To those fans with problems with Massimo Cellino’s running of the club, Warnock was a symbol of opposition and resistance. To those who just wanted to see Leeds United defend the goal properly, he was a symbol of hope and inspiration. To those who were looking for a potential player of the year, he was becoming as automatic a choice as Ross McCormack last season. And since January, he’s been playing for Derby County.

And since then times have good, which raises an interesting question – philosophically, if not practically – about the status of the player of the year award this season. It was going to be given to Warnock. Then he left and the team got better. What does that say about our player of the year elect? Was he actually not really that good? Were his performances every bit as good as we thought, but did they somehow act as a hindrance to the team? Should we even be rewarding individual effort in a team sport? And should we reward individuals when the overall team performance was – for most of the season – so poor?

With its obvious nominee gone, perhaps the club felt the pressure of those questions. The list of possible players of the year in Stephen Warnock’s absence is a short one: Marco Silvestri, and a number of players who by rights should only be eligible for young player of the year but who have taken on extra responsibility and blossomed under Redders.

Leeds United’s workaround, given that so few players deserve the award, was to decide that everybody deserved a shot at the award and got a place on the longlist for the fans to choose from: everybody with more than ten first team appearances, that is. Or, to put it another way, every player except Cani, Dawson, Montenegro and Benedicic. Tough luck, lads, but I guess you should have upped your game.

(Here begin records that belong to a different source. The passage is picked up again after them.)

DFT results

| formula | case | theory | remark | result |
|---|---|---|---|---|
| gaseous Hhfac⁻ | doublet, anion of: hexafluoroacetylacetone (enol) | ωB97X-D3(BJ) | - | Hirshfeld charge q of the O atom without O–H bonds -0.35 e; lowest Hirshfeld spin population on a single F atom 0.01; highest Hirshfeld-partitioned spin population at a single F center 0.02; lowest Hirshfeld spin population on one C atom that bears no H 0.05; highest Hirshfeld spin population on one C atom that bears no H 0.31; Hirshfeld spin density on the OH group 0.12 |
| adsorbate-free Ir(111) | C atom (bonded to H and 2 C, and to Ir of the surface) of intact adsorbed (1,3-cyclohexadiene)(methylcyclopentadienyl)iridium, surface concentration Γ = 0.98 nm⁻² | r²SCAN on r²SCAN+rVV10 geometries | partly dissociated, with a bond stretched by over 18% | Bader charge on C in the ground state -0.08 e; net Bader charge of the core-ionized carbon atom, core-hole charge included -1.05 e; ΔN$_{Bader}$ of the adsorbate (core-hole state minus ground state, overestimates charge transfer) 0.91 |
| adsorbed W(CO)$_{6}$ on unpassivated Ge(100) with a p(2×2) buckled-dimer reconstruction | coverage 0.78 per nm², reacted: split into WC5O5 (on Ge) and CO (on Ge), 1 W-C bond opened | r²SCAN+rVV10 | this method missed its lab check; other products may be lower | reactive adsorption energy E$_{ads}$ vs. gas-phase adsorbate (more negative = stronger binding) -1.09 eV |
| gaseous dimanganese decacarbonyl (Mn2(CO)10) | O atom (bonded to C; one of 10 alike), gas phase, single molecule | r²SCAN ΔSCF on r²SCAN+rVV10 geometries | its lab check passed, but lacked some of these elements | O 1s binding energy (referenced to the vacuum level, calibrated to one measured line) 539.87 eV; ΔBE(O 1s) vs. gas-phase H$_{2}$O (reference O bonded to 2 H) -0.03 eV; O 1s XPS shift due to initial-state effects, relative to O with 2 bonded H neighbors in H$_{2}$O vapor 2.69 eV; screening term in ΔE$_{B}$(O 1s) relative to O bound to 2 H in H$_{2}$O(g) -2.72 eV |
| an isolated pair of neutral I and Hf atoms | lowest electronic state found, head-on collision, by centre-of-mass energy | scalar-relativistic MP2 | not checked against measurements; lacks spin-orbit coupling, which matters here; less sure, as one determinant describes the pair poorly | closest-approach distance at 1 eV 2.042 angstrom; closest-approach distance at 3 eV 1.962 angstrom |
| wurtzite indium nitride | oxygen atom occupying a nitrogen lattice site (O$_{N}$), direction-averaged, q = +1, n$_{def}$ = 1e20 cm⁻³, carrier-phonon scattering not included | HSE06 (partly with r²SCAN force constants) + T-matrix and Boltzmann transport | the same calculation in r2SCAN missed its lab check on dopants that give free carriers; the defect's scattering is probably a little low | phonon thermal conductivity at 300 K with defect-induced force-constant changes but no mass difference 106 W/(m·K) |
| CoCl2(10-14) with one added CoCl2 unit | reaction Co(CH3)2* → Co(CH3)2(g) at the added Co atom (originally bonded to 4 Cl), 1.49 nm² cell | HSE06-D3(BJ)//r²SCAN+rVV10 | not checked against measurements; another spin state is close in energy | desorption energy of the etching product 0.74 eV |
| scission of Al(C$_{2}$H$_{5}$)$_{2}$Cl* into Al(C$_{2}$H$_{5}$)$_{2}$* and Cl* on γ-TiAl(110) terminated by Al | - | rev-vdW-DF2 | this method missed its lab check; a reactant or product has no intact minimum | reaction barrier measured from the adsorbed reactant 0.22 eV; energy of the activated complex relative to the reactant in the gas phase -1.28 eV |
| amorphous InGaZnO4 | O atom (bonded to 2 In and 1 Ga; 3.98 Å from the defect) at an O vacancy holding two H (charge +2; as one H on metal and a hydroxyl; the missing O was bonded to 2 Ga and 1 Zn; nearest metals Ga at 2.0 Å, Zn at 2.1 Å, Ga at 2.5 Å, Ga at 3.1 Å and In at 3.4 Å) | HSE06 on r²SCAN geometries | such values missed their lab check; a learned potential made the glass | nuclear quadrupole coupling constant C_Q of ¹⁷O 4.21 MHz |
| am-In$_{2}$O$_{3}$ | In atom (bonded to 6 O; 2.86 Å from the defect) at interstitial H (charge -1; as a hydroxyl; nearest metals In at 2.6 Å, In at 2.7 Å, In at 2.7 Å, In at 2.8 Å and In at 2.9 Å) | HSE06 on r²SCAN geometries | such values missed their lab check, which had only other elements; a learned potential made the glass; it may ionize in a larger cell; metals trap two of the electrons, and in HSE06 such forms are almost never as stable as charge +1 | ¹¹⁵In NQCC (C_Q) 296 MHz |
| clean cubic TaN(100) in a distorted geometry | F atom (bonded to Ta of the surface; one of 2 alike) of reacted octafluorocyclobutane (split into C4F6 (on Ta) and 2 × F (on Ta)), surface concentration Γ = 0.65 nm⁻² | r²SCAN on r²SCAN+rVV10 geometries | the thin slab distorts; the surface is metastable, as it has a lower form; other products may be lower | Bader charge on F in the ground state -0.70 e; net Bader charge of the core-ionized fluorine atom, core-hole charge included 0.00 e; ΔN$_{Bader}$ of the adsorbate (core-hole state minus ground state, overestimates charge transfer) 0.35 |
| bare Cu(111) | reaction HfCp(NMe2)3 → Hf(C5H5)(NMe2)2* + NMe2* (HfCp(NMe2)3 = (cyclopentadienyl)tris(dimethylamido)hafnium) at a full inhibitor layer of HCOOH (bound by HCOOH → CHO2* + ½ H2; 6.7 per nm²), 1.48 nm² cell | optB88-vdW//r²SCAN+rVV10 | not checked against measurements; a lower path may exist; a surface atom is drawn up, over an unknown barrier; from a constrained structure, not a true saddle; the inhibitors move aside, over an unknown barrier | apparent barrier (transition state vs. separated reactants) 0.75 eV; activation energy from the adsorbed state 1.90 eV; inhibitor-induced shift in transition-state energy (inhibited minus uninhibited surface, each at its best site) 1.15 eV |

Formula, Symmetry, Case, Method, Remark, Result
NiPtCu8, P2/m, -, DFT (PBEsol), -, "near-Fermi-level density of states (DOS, window half-width ≈ 0.2 eV) 0.406 states/eV per atom; Hill shear modulus 71.07 GPa; E_VRH 189.2 GPa; ν_VRH 0.331; longitudinal sound velocity vl (polycrystalline) 5.093 km/s; transverse elastic wave velocity in the polycrystal 2.560 km/s"
AsTe₂, P-3m1, -, hybrid DFT (HSE06), -, "near-Fermi-level density of states (DOS, window half-width ≈ 0.2 eV) 0.594 states/eV per atom; average band velocity magnitude at EF 9.648 10⁵ m/s"
Zr-V-Cr compound Zr₂V₃Cr, R-3m, -, hybrid DFT (HSE06), -, "near-Fermi-level density of states (DOS, window half-width ≈ 0.2 eV) 0.609 states/eV per atom"
Ga₃AlN₃As, P3m1, +2.4% shear strain between [1-100] and [11-20], hybrid DFT (HSE06), -, "near-Fermi-level density of states (DOS, window half-width ≈ 0.2 eV) 0.048 states/eV per atom; energy relative to the unstrained structure 2.195 meV per atom; tangential stress 2.126 GPa"
Mg-Sc-Pd compound MgSc₂Pd₃, P4/mmm, +3.6% uniaxial strain along [110], AM05, doubtful, "near-Fermi-level density of states (DOS, window half-width ≈ 0.2 eV) 0.508 states/eV per atom"
Mg-La-Ag-Hg compound MgLaAg₂Hg₂, P-3m1, -, DFT (PBEsol), -, "near-Fermi-level density of states (DOS, window half-width ≈ 0.2 eV) 0.633 states/eV per atom; Hill shear modulus 8.29 GPa; E_VRH 23.91 GPa; C11 115.9 GPa; C12 72.98 GPa; C13 49.64 GPa"
hafnium ditelluride (HfTe₂), P6₃mc, -, HSE06+D3(BJ), -, "near-Fermi-level density of states (DOS, window half-width ≈ 0.2 eV) 0.194 states/eV per atom"
Zr2MgIn, Cmmm, -, hybrid DFT (HSE06), -, "near-Fermi-level density of states (DOS, window half-width ≈ 0.2 eV) 0.566 states/eV per atom; average band velocity magnitude at EF 4.331 10⁵ m/s"
Ir-Cu compound IrCu, P4mm, -, DFT (LDA), -, "near-Fermi-level density of states (DOS, window half-width ≈ 0.2 eV) 0.963 states/eV per atom"
rock-salt cadmium oxide, -, -0.75% biaxial strain in the (110) plane, rev-vdW-DF2, -, "near-Fermi-level density of states (DOS, window half-width ≈ 0.2 eV) 0.241 states/eV per atom; average band velocity magnitude at EF 2.249 10⁵ m/s; energy relative to the unstrained structure 0.896 meV per atom; ⟨σ∥⟩ (tension positive) -1.449 GPa"
Ta-Ni-Al compound Ta₂NiAl₃, R-3m, -, hybrid DFT (HSE06), -, "near-Fermi-level density of states (DOS, window half-width ≈ 0.2 eV) 0.308 states/eV per atom"
Ti-Ru-Ag compound Ti₄RuAg, P4/mmm, -, optPBE-vdW, -, "near-Fermi-level density of states (DOS, window half-width ≈ 0.2 eV) 0.612 states/eV per atom"
Ni₅SnSb (nickel tin antimonide), P4/mmm, on the lattice of Pt5SnSb, hybrid DFT (HSE06), -, "near-Fermi-level density of states (DOS, window half-width ≈ 0.2 eV) 0.502 states/eV per atom"
HfSe (hafnium selenide), P-6m2, -, MS-PBEl, -, "near-Fermi-level density of states (DOS, window half-width ≈ 0.2 eV) 0.070 states/eV per atom"
Sc-Ti-Mn compound ScTiMn₄, F-43m, -, DFT (PBEsol), -, "near-Fermi-level density of states (DOS, window half-width ≈ 0.2 eV) 1.259 states/eV per atom; spin polarisation of the electronic states near the Fermi level 32.25 %; Hill shear modulus 43.16 GPa; E_VRH 121.0 GPa; C11 252.5 GPa; C12 180.1 GPa"
C15 NbCr₂, -, +0.8% uniaxial strain along [001], LAK, -, "near-Fermi-level density of states (DOS, window half-width ≈ 0.2 eV) 0.919 states/eV per atom; energy relative to the unstrained structure 0.375 meV per atom; axial stress under uniaxial loading (tensile positive) 1.098 GPa"
WC-type zirconium monotelluride, -, +1.6% biaxial strain in the (10-10) plane, mBEEF, -, "near-Fermi-level density of states (DOS, window half-width ≈ 0.2 eV) 0.133 states/eV per atom; energy relative to the unstrained structure 5.952 meV per atom; ⟨σ∥⟩ (tension positive) 2.679 GPa"
Au4Ag2ZnCd, I4/mmm, +3% uniaxial strain along [110], HSE03, -, "near-Fermi-level density of states (DOS, window half-width ≈ 0.2 eV) 0.241 states/eV per atom; energy relative to the unstrained structure 3.370 meV per atom; axial stress under uniaxial loading (tensile positive) 1.555 GPa"
titanium nitride (TiN), P6₃/mmc, -, MS-B86bl, -, "near-Fermi-level density of states (DOS, window half-width ≈ 0.2 eV) 0.494 states/eV per atom; average band velocity magnitude at EF 4.844 10⁵ m/s; energy difference ΔE vs. the rock salt (B1) structure 135.4 meV per atom"
Ti-Ru compound TiRu₇, Fmm2, -, r2SCAN+D3(BJ), -, "near-Fermi-level density of states (DOS, window half-width ≈ 0.2 eV) 0.865 states/eV per atom"
CdZr3N4, I4/mmm, -, DFT (r2SCAN), -, "near-Fermi-level density of states (DOS, window half-width ≈ 0.2 eV) 0.258 states/eV per atom"
Zr-Ni-Cu-Al compound ZrNiCuAl, P-6m2, -, HSEsol, -, "near-Fermi-level density of states (DOS, window half-width ≈ 0.2 eV) 0.492 states/eV per atom"
Ca-Zn-In compound CaZn₂In, P4/mmm, -, vdW-DF-cx, -, "near-Fermi-level density of states (DOS, window half-width ≈ 0.2 eV) 0.511 states/eV per atom; Hill shear modulus 31.25 GPa; E_VRH 77.86 GPa; C11 81.90 GPa; C12 30.82 GPa; C13 39.62 GPa"
Ta-Ag-Ga compound TaAg₂Ga₃, P4mm, on the lattice of TaAg2Al3, hybrid DFT (HSE06), doubtful, "near-Fermi-level density of states (DOS, window half-width ≈ 0.2 eV) 0.354 states/eV per atom"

Up to the levels of, say, Gaetano Berardi, who looked like a violent liability for most of his eighteen appearances but has at least calmed down a little and stopped feasting on raw partridge in the moonlight; Casper Sloth, who in fourteen games has carved out an impressive and distinctive niche of non-achievement; Adryan Tavares, who glittered beguilingly until the dive that was seen around the world sandpapered some of the gloss off; and Steve Morison, a striker who hasn’t scored for Leeds for more than two years. Their inclusions on the voting form are almost the definition of a thank you for trying.

The ten-game cut-off point, although it lets through the likes of Morison, may have been chosen to ensure the inclusion of one of the other genuine options. Sol Bamba joined as Warnock left, and took over his last-gasp role at the back; learning quickly that to predict and react to what Giuseppe Bellusci is about to do can be as important as watching out for what the opposing strikers are going to do. Despite a near-Zaliukas style implosion in the first half against Brighton, in his few games so far Bamba has shown himself to be made of the same shipworthy rope as Warnock; worthy perhaps of a better ship, but for the time being holding ours together. If there was some way of awarding player of the season to Warnock-Bamba as a single entity, it would be worth considering. Perhaps the lack of that option explains why ol’ Sol didn’t get voted onto the shortlist.

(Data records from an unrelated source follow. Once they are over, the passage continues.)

First-principles data

formula, space group, method, result
cubic Pb₂MgReO₆, Fm3̄m, r²SCAN, volume 12.6 Å³ per atom
MgZn2-type ZrRe₂, -, GGA-PBE, formation energy -0.36 eV per atom
ScPdP, F-43m, r2SCAN+rVV10, formation energy -1.13 eV per atom
CsAuS3, P21/c, r2SCAN+rVV10, net magnetic moment 0.00 μB per atom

Computed values

Q: What does DFT-HSE06 give for Pd₃Au₃Ga₂ [P6̄2m] (remark: doubtful: it includes the strain energy of another functional's geometry)?
A: The ΔE_f is -0.47 eV per atom.

Task: estimate the SevenNet-0 (machine-learned potential) result for the neutral Al vacancy (8-fold site) in NiRh₂Al₃ [P3̄m1] (pure-element reservoirs, 36-atom supercell).
Answer: formation energy E_f 2.09 eV

Q: What does SOGGA11 give for Pt3CuNiAl3 [I4mm] (remark: doubtful: it includes the strain energy of another functional's geometry)?
A: The E_mix (ref. Pt₃Cu₂Al₃ and Pt₃Ni₂Al₃, both P4mm) is 1.808 meV atom⁻¹.

Task: estimate the v2-sregTM result for W₂MoVSe₈ [Pmm2] (remark: doubtful: a missing or small moment may come from starting with too little spin, or none).
Answer: average DOS within approximately ±0.4 eV of the Fermi level 0.350 states/eV per atom

Q: What does HSE06+D3(BJ) give for a free-standing 2D crystal of WMo₂ReSe₈ [Pm] (layer number N = 1)?
A: The average DOS within approximately ±0.2 eV of the Fermi level is 0.111 states/eV per atom.

Q: What does DFT-PBEsol give for the Ga₈Sn (101) surface [I4/mmm] (thickness t = 8.0 Å) (remark: doubtful)?
A: The average DOS within approximately ±0.2 eV of the Fermi level is 0.444 states/eV per atom.

Task: estimate the DFT-PBEsol result for Ba₅V₅O₁₄ [P3̄m1] (remark: doubtful).
Answer: ΔE_f -2.76 eV per atom

Task: estimate the DFT-HSE06 result for Bi replacing Ge (site 2 of 4) in SnSi₂Ge₃ [P4̄m2] (substituted fraction x = 1/12).
Answer: energy of substitution 1.50 eV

{"formula": "Si(001)-(2×1):H surface (termination intact outside the sites involved)", "case": "band of the Ge-Si stretch of SiH3 bonded to Ge (one mode per cell) at the reacting site after the step SiH3CH3(g) → SiH3* + CH3* (at neighbouring atoms of two dimers in one row (bare Ge and bare Ge)), 2.4 nm² per periodic cell", "xc": "PBEsol", "remark": "not checked against measurements; the product may have lower forms; rough, from few k-points", "in-plane IR intensity per cell (x + y) [km/mol]": 0.4}
{"formula": "low-cristobalite SiO2(101) (single-silanol coverage: 4.9 nm⁻²)", "case": "band of the bend of SH bonded to Hf (mixed with the torsion of OH bonded to Si; one mode per cell) at the reacting site after the step O-HfCl3* + H2S → O-HfCl2(SH)* + HCl (earlier: HfCl4 binds at O-H and loses Cl as HCl), 1.6 nm² per periodic cell", "xc": "PBEsol", "remark": "not checked against measurements; the product may have lower forms; rough, from few k-points", "in-plane IR intensity per cell (x + y) [km/mol]": 31}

Simulation summary

reaction Ru(C2H5)Cp(CO)2* → Ru(cyclo[CCHCHCHCH])(C2H5)(CO)2* + H* on Ru(0001) precovered with 5.0 O per nm², 1.59 nm² surface supercell | rev-vdW-DF2 (remark: this method missed its lab check on clean surfaces' barriers) | forward activation barrier from the adsorbed reactant 0.42 eV | transition-state energy referenced to the vapor-phase reactant -1.76 eV | coverage-induced shift of the transition-state energy from its clean-surface value, both relative to the gas phase 0.86 eV
clean Co(0001), ordered monolayer of the phosphonic acid C8H19O3P (R-PO(OH)2 → RPO3H* + ½ H2, R = octyl), packing density 3.81 molecules/nm², 1 per supercell | r2SCAN+rVV10 on rev-vdW-DF2 geometries (remark: not checked against measurements; uncertain by about 0.2 μB) | change in slab spin moment due to the molecular overlayer (ferromagnetic state) 0.4 μB per molecule
zinc-blende GaAs (F-43m), B on Ga's site, neutral, 1e20 defects/cm³ | r2SCAN + T-matrix and Boltzmann transport (remark: this method missed its lab check) | lattice thermal conductivity reduction at room temperature 28 % | 1/κ_defective − 1/κ_pristine at room temperature 8.9 m K/kW
Si(100)-(2×1), with one H on each dimer atom, etch step (*Ge)2(*SiH)SiH + H2O2(g) → (*Ge)(*SiH)SiH(OH) + *Ge(OH) (H2O2 breaking the Si-Ge back bond; Ge in place of two of the site's Si neighbours), 1.18 nm² cell | rev-vdW-DF2//r2SCAN+rVV10 (remark: r2SCAN+rVV10 missed its lab check on barriers; a lower path may exist; a structure isn't fully relaxed) | intrinsic barrier from the adsorbed state 0.76 eV | relative energy of the transition state, with the separated reactants as zero 0.50 eV | reverse activation barrier, Ea,rev 3.76 eV | overall activation barrier (maximum energy increase from any state to a subsequent one) 0.76 eV
isolated Ne⁰–Mg⁰ atom pair, spin-polarized (unrestricted), lowest state found | scalar-relativistic r2SCAN | ⟨S^2⟩ at 0.1 Å separation 2.34 | ⟨S^2⟩ at 0.125 Å separation 2.00 | ⟨S^2⟩ at 0.15 Å separation 2.01 | ⟨S^2⟩ at 0.2 Å separation 2.01 | ⟨S^2⟩ at 0.25 Å separation 2.02 | ⟨S^2⟩ at 0.3 Å separation 2.02
gaseous Zr(MeCp)2Me(OMe), name: methoxo(methyl)bis(methylcyclopentadienyl)zirconium | B2GP-PLYP-D3(BJ)//ωB97X-D3(BJ) (remark: not checked against measurements; the ion is at best metastable) | adiabatic electron affinity (EA_a) -0.13 eV | anion VDE 0.25 eV
gaseous TiF4(C2H4), name: (ethylene)tetrafluorotitanium | ωB97X-D3(BJ) | vibrational zero-point energy 1.719 eV
near-interface N dangling bond back-bonded to two Si for Si₃N₄ on polar Al₀.₂₅Ga₀.₇₅N faces, 3.3 Å into the amorphous Si3N4 from interface 1, the metal face, (0001), of Al0.25Ga0.75N against Si3N4, total charge 0, reaction: N-H + H′2 → N-H′ + HH′ | r²SCAN (remark: one path at one site in one model; only H's modes are counted; not checked against measurements) | ZPE correction to Ea,fwd with ordinary hydrogen (protium) 0.004 eV | zero-point energy of the transition state minus that of the reactant state, with deuterium 0.003 eV | ZPE(transition state) − ZPE(final state) for hydrogen 0.005 eV | zero-point vibrational energy correction to the reverse activation barrier, deuterium isotope 0.003 eV | change in reaction energy due to zero-point energy, for hydrogen -0.001 eV | reaction-energy shift from zero-point motion for ²H -0.001 eV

There’s something unseemly when a player wins the senior award before he’s won the young version, and as the final shortlist is three young players (Byram again, Mowatt and Cook) plus Luke Murphy and Marco Silvestri, then it feels like Silvestri’s prize to lose. And at this point I want to say: called it.

It’s not that he’s an exceptional goalkeeper; he would join John Lukic, Nigel Martyn and Paul Robinson as goalkeeping player of the year, and while he might rival Robbo as a shot stopper, he’s not yet in the same class as the other two. But he’s been busy; boy, has he been busy. And from the moment Dave Hockaday was appointed as manager, I knew: player of the year this time would be the goalkeeper. And if it wasn’t, we’d probably be relegated.

Put in those terms, Marco’s a worthy winner.